Write a magazine article about two very different people in your society who live by different sets of rules. Include imaginary interviews them.
Read what you wrote to your classmates in the next lesson. Write down new words and expressions.
18. Write a letter to a CEO. Ask her/him three questions about her/his job. Give her/him your thoughts on her/his multi-million-dollar salary. Read your letter to your partner(s) in your next lesson. Your partner(s) will answer your questions.
UNIT 6. WOMAN FIRED FOR USING CAPITAL LETTERS
A. BEFORE LISTENING
Practice the pronunciation of the following words taken from the text which you are going to listen.
Angry, e-mails, lots of capital letters, New Zealand, accountant, co-worker, to complain, staff, constantly, mails, bold, confrontational, to cause, disharmony, workplace, company, court, to sue, unfair dismissal, to win, in damages, to appeal, further compensation, greater protection, disputes, white-collar workers, helpless, large employers, to fire, to fight, financial, mental, experience, mortgage, to re-mortgage, to borrow, nearly, to ruin, a widespread uncertainty, “netiquette”.

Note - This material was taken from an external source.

With GGA-PBE, we obtain for the cobalt nickel silicide Co₂NiSi₆ [#65] (remark: doubtful: it includes the strain energy of another functional's geometry) a total energy with respect to the I4/mmm-ordered phase of -2.836 meV per atom.
With r²SCAN, we obtain for Ta3NbC4 [Pmmm] (remark: doubtful: it includes the strain energy of another functional's geometry) a total energy with respect to the I4/mmm-ordered phase of -0.572 meV per atom.
Calculations on Sc3AlN4 [Pmmm] with RPBE (remark: doubtful: it includes the strain energy of another functional's geometry) yield a total energy with respect to the I4/mmm-ordered phase of -15.70 meV per atom.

Give Russian equivalents to the following English words and word combinations.
To get angry, to get e-mails, lots of capital letters, a New Zealand boss, to see red, to use block capitals in e-mails to colleagues, accountant, to be fired, co-worker, to complain about her use of caps, members of staff, to fill mails with sentences in capital letters, bold and red text, to find the e-mails “confrontational”, to dismiss Ms Walker for causing “disharmony” in the workplace, to take to court, to sue for unfair dismissal, to win the case, to pay in damages, to appeal for further compensation, to speak out for greater protection, to be in disputes with big companies, white-collar workers, to feel helpless, large employers, to fire, to fight bosses, financial and mental stresses, to involve, to use smb’s own experience as an example, to be a single woman with a mortgage, to re-mortgage, to borrow money, nearly, to ruin smb’s life, to highlight a widespread uncertainty regarding “netiquette” and e-mails.
B. WHILE LISTENING
3. Listen to the text “Woman fired for using capital letter” twice. First time make notes about the numbers, geographical, proper or personal names which you might hear. When you are listening to the text for the second time, try to catch the events and the order in which they are spoken about.
Agree or disagree to the following statements.
1) A woman in New Zealand lost her job for speaking in capital letters.
2) The woman’s co-workers complained about her many hats.
3) Her colleagues said her e-mail style wasn’t good for office harmony.
4) The woman lost a court case when she sued her company.
5) The woman is planning on taking further court action.
6) She thinks office workers should be stronger against big companies.
7) The woman had to refinance her housing loan because she was fired.
8) The article suggests most people know the rules of writing e-mails.